About this task: Retype each line of the listing below, from the first through the one holding "Ga3AlP3As (Pm), relaxed in rMS-RPBEl", with no other lines.

══════════════════════════════

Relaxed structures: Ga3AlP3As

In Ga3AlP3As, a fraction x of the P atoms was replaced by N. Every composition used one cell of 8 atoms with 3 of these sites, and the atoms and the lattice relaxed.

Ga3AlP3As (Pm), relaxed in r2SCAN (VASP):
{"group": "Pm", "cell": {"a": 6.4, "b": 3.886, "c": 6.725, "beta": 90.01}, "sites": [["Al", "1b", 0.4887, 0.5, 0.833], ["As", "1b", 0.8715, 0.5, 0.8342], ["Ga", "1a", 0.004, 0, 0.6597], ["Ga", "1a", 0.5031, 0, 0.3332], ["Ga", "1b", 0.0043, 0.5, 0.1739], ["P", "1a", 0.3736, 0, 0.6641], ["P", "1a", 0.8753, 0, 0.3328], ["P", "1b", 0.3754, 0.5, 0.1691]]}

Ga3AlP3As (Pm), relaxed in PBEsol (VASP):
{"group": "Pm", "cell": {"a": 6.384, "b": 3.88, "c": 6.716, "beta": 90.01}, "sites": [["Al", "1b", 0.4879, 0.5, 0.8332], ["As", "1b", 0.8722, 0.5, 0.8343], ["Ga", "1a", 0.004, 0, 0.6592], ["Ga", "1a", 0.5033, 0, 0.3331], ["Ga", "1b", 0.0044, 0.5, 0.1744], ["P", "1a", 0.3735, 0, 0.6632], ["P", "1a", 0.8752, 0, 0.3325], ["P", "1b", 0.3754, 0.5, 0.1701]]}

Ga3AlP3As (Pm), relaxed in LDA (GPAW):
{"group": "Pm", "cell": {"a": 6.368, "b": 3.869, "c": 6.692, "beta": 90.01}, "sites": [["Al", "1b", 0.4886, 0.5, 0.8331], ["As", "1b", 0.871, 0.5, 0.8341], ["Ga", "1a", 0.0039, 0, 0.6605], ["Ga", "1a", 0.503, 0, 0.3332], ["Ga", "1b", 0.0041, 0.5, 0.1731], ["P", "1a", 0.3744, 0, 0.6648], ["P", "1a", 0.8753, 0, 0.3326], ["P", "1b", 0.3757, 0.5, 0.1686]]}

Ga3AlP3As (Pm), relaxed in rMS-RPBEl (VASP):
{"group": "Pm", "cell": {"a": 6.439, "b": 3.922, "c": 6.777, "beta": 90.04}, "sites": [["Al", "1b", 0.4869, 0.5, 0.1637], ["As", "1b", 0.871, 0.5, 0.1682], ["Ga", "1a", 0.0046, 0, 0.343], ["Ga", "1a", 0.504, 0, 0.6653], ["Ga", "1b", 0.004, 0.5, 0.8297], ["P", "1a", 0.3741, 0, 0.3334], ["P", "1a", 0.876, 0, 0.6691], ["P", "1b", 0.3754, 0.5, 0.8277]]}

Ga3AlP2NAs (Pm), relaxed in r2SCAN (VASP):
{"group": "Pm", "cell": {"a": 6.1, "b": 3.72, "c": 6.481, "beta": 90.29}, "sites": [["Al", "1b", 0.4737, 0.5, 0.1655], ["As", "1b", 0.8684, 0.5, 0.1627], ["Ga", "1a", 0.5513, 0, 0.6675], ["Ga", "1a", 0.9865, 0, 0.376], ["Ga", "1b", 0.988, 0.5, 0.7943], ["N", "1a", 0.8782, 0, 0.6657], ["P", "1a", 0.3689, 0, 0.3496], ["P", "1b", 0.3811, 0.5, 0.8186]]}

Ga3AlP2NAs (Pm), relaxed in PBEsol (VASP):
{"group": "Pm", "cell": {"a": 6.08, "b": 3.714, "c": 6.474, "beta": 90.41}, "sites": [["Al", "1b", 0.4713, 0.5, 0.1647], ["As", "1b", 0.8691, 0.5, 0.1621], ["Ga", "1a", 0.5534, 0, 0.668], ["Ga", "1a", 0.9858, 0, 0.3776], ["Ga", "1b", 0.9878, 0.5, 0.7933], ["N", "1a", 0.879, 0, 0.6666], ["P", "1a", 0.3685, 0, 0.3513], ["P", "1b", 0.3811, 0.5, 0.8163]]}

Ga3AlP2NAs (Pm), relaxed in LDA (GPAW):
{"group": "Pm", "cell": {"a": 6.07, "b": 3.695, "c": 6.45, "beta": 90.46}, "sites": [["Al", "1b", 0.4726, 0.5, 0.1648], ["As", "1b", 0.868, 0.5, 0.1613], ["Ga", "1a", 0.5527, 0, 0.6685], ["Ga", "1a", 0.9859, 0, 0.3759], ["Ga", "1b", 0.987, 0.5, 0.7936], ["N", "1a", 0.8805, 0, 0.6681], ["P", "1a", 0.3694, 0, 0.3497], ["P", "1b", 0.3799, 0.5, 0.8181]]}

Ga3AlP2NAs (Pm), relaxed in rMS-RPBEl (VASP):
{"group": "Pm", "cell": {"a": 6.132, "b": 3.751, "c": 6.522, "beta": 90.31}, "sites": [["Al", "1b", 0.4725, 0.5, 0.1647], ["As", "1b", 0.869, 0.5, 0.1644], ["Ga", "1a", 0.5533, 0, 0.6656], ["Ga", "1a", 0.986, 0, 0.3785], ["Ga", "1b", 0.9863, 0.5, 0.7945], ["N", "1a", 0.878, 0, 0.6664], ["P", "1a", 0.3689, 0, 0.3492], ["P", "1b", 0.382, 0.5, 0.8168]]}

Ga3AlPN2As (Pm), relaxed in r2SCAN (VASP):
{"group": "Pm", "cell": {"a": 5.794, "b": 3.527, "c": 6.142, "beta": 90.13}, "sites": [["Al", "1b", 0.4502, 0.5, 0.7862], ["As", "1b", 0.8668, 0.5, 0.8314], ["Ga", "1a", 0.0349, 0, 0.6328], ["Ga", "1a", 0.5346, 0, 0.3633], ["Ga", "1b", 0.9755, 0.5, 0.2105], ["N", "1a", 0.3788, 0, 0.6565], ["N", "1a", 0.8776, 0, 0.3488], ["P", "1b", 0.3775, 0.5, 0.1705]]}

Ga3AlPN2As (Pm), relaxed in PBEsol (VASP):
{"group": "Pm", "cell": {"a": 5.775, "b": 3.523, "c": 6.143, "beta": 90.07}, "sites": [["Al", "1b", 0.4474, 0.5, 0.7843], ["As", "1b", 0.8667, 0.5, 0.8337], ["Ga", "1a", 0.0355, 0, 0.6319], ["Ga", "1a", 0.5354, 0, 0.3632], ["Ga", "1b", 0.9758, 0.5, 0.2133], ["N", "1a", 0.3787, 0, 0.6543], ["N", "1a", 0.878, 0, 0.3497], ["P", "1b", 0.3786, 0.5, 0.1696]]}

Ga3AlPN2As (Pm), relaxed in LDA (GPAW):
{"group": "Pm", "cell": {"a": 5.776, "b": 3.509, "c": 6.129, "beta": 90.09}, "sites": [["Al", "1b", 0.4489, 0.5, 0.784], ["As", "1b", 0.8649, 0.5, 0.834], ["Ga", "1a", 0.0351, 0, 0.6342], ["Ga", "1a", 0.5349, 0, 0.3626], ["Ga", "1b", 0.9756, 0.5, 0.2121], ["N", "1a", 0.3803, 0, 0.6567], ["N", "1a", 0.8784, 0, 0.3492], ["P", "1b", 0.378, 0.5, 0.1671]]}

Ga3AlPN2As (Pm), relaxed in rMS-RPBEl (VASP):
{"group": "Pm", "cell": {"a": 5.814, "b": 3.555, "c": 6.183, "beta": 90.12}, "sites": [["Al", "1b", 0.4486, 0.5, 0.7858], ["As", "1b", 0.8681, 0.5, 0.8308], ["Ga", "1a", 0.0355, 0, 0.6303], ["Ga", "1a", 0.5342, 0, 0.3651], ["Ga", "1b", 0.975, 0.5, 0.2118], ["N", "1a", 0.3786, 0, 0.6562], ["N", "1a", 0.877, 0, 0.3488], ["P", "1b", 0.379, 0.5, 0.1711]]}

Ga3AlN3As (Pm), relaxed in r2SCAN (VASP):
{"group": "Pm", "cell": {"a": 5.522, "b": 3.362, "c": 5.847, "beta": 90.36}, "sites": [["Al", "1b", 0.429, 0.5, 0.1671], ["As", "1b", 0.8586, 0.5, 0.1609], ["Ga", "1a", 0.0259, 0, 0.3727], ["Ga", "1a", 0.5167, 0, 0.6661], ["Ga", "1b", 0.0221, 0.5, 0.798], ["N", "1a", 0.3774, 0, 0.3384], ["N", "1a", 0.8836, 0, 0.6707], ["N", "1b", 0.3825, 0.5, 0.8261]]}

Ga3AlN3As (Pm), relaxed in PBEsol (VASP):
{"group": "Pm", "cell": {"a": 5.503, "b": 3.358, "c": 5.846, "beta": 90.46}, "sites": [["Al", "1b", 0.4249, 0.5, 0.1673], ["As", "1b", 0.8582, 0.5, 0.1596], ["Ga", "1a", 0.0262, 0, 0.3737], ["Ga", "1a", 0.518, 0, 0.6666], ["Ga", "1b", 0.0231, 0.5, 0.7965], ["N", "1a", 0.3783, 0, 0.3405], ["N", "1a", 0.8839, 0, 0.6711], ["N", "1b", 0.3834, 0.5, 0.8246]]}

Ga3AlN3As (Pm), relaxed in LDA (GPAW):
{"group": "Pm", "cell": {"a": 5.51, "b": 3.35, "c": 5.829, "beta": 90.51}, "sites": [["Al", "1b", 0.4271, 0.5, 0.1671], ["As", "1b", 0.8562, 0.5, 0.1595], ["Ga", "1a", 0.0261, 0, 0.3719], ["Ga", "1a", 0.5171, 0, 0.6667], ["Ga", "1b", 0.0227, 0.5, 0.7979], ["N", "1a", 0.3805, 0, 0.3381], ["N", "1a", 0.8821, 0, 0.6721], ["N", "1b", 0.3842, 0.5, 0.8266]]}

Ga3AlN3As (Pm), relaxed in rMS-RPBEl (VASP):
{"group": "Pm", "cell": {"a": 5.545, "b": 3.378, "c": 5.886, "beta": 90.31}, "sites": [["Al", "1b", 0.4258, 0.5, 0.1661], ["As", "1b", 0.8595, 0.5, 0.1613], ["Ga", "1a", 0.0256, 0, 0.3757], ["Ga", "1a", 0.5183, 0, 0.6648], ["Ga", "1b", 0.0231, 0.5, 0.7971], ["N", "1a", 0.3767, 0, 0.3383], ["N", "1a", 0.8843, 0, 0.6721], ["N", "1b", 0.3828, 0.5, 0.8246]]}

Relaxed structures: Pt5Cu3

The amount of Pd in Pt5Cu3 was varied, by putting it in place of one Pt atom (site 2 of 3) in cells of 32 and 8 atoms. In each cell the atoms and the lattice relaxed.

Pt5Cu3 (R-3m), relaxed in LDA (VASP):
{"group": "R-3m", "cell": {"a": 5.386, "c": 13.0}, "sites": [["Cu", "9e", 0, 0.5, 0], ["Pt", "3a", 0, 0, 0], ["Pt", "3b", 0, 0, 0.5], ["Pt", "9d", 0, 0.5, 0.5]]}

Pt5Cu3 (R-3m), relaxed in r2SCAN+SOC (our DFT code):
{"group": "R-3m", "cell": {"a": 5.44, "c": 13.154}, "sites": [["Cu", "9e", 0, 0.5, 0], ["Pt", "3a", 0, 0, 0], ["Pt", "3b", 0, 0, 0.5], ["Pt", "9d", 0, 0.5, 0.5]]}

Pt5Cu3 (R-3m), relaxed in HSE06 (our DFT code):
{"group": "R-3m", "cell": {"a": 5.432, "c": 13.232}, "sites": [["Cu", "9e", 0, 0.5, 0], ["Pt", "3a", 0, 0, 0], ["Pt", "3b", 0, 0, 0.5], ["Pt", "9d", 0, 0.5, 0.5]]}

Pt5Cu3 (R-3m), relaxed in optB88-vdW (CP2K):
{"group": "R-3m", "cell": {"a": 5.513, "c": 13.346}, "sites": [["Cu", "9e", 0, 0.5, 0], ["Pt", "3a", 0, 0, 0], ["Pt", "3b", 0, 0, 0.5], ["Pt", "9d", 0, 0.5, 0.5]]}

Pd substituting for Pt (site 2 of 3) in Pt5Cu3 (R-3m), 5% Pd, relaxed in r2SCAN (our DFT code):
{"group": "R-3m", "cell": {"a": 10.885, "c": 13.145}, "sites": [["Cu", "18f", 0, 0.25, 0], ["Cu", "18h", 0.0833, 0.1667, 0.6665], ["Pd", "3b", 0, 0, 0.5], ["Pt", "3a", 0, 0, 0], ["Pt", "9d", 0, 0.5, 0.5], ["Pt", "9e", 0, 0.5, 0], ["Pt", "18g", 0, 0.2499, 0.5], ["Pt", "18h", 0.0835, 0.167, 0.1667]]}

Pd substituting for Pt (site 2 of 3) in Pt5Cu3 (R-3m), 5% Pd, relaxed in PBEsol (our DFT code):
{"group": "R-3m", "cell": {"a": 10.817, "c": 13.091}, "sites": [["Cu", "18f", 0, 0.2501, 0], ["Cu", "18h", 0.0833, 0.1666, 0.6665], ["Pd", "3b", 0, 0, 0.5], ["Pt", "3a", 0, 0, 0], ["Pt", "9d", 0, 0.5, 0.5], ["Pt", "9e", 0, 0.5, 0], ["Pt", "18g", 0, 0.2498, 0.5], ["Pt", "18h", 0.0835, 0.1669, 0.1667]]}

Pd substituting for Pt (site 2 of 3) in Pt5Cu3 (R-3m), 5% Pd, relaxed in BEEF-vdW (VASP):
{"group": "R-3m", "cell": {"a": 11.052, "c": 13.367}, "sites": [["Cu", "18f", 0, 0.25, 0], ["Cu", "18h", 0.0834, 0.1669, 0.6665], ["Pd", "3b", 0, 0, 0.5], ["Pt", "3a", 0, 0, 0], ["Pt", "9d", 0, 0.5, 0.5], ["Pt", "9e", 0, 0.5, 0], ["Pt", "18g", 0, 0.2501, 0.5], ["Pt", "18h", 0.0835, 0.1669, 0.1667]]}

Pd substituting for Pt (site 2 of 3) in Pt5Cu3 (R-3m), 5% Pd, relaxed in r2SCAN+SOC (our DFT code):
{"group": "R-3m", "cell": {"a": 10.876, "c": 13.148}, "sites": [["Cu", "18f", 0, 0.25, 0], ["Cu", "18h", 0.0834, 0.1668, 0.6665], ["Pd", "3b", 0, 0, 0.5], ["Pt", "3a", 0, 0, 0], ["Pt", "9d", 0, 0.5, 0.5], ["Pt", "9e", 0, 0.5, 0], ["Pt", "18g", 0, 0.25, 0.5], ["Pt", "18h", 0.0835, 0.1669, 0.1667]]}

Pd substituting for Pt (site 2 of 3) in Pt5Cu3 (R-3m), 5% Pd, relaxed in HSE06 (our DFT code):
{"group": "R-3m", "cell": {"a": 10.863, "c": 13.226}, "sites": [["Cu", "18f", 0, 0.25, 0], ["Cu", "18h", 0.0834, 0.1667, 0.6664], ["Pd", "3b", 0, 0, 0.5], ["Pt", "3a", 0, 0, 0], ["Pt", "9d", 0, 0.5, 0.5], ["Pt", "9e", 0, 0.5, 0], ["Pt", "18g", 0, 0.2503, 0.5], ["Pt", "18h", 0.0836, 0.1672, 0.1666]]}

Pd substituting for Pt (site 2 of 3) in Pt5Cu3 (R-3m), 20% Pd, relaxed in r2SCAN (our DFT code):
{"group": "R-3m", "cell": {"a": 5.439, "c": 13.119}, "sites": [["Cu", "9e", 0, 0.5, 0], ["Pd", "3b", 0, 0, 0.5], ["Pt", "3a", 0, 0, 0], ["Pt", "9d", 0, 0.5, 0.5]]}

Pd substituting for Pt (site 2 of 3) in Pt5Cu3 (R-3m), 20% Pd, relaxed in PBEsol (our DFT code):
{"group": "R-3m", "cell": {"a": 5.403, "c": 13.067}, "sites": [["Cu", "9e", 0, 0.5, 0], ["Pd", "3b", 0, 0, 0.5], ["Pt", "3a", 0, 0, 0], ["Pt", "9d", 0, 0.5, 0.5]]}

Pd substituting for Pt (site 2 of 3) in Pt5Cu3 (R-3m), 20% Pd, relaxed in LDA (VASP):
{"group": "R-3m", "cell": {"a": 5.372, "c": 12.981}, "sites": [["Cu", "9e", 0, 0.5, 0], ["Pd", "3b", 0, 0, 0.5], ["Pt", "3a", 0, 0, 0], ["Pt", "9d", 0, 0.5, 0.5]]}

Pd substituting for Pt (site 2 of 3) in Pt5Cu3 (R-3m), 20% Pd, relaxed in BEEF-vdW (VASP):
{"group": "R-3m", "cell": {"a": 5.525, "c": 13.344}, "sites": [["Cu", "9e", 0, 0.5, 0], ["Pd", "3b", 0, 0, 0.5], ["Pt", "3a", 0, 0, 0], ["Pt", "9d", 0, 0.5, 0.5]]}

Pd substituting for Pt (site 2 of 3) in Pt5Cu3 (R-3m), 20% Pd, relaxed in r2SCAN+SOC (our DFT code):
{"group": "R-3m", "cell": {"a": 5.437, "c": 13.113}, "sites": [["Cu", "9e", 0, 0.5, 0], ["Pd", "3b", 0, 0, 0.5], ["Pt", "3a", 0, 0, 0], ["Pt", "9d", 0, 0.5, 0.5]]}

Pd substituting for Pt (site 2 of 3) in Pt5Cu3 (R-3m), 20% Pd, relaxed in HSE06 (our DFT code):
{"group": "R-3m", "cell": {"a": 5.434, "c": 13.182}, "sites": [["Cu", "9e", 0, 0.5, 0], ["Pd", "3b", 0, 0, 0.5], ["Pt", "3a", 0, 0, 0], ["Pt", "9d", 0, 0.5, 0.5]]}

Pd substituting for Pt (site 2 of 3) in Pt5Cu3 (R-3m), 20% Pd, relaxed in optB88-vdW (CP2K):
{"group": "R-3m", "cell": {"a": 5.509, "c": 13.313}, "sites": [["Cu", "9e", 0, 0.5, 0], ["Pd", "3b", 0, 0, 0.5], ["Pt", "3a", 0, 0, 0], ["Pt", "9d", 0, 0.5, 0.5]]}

══════════════════════════════

Solution for this exercise:
Relaxed structures: Ga3AlP3As

In Ga3AlP3As, a fraction x of the P atoms was replaced by N. Every composition used one cell of 8 atoms with 3 of these sites, and the atoms and the lattice relaxed.

Ga3AlP3As (Pm), relaxed in r2SCAN (VASP):
{"group": "Pm", "cell": {"a": 6.4, "b": 3.886, "c": 6.725, "beta": 90.01}, "sites": [["Al", "1b", 0.4887, 0.5, 0.833], ["As", "1b", 0.8715, 0.5, 0.8342], ["Ga", "1a", 0.004, 0, 0.6597], ["Ga", "1a", 0.5031, 0, 0.3332], ["Ga", "1b", 0.0043, 0.5, 0.1739], ["P", "1a", 0.3736, 0, 0.6641], ["P", "1a", 0.8753, 0, 0.3328], ["P", "1b", 0.3754, 0.5, 0.1691]]}

Ga3AlP3As (Pm), relaxed in PBEsol (VASP):
{"group": "Pm", "cell": {"a": 6.384, "b": 3.88, "c": 6.716, "beta": 90.01}, "sites": [["Al", "1b", 0.4879, 0.5, 0.8332], ["As", "1b", 0.8722, 0.5, 0.8343], ["Ga", "1a", 0.004, 0, 0.6592], ["Ga", "1a", 0.5033, 0, 0.3331], ["Ga", "1b", 0.0044, 0.5, 0.1744], ["P", "1a", 0.3735, 0, 0.6632], ["P", "1a", 0.8752, 0, 0.3325], ["P", "1b", 0.3754, 0.5, 0.1701]]}

Ga3AlP3As (Pm), relaxed in LDA (GPAW):
{"group": "Pm", "cell": {"a": 6.368, "b": 3.869, "c": 6.692, "beta": 90.01}, "sites": [["Al", "1b", 0.4886, 0.5, 0.8331], ["As", "1b", 0.871, 0.5, 0.8341], ["Ga", "1a", 0.0039, 0, 0.6605], ["Ga", "1a", 0.503, 0, 0.3332], ["Ga", "1b", 0.0041, 0.5, 0.1731], ["P", "1a", 0.3744, 0, 0.6648], ["P", "1a", 0.8753, 0, 0.3326], ["P", "1b", 0.3757, 0.5, 0.1686]]}

Ga3AlP3As (Pm), relaxed in rMS-RPBEl (VASP):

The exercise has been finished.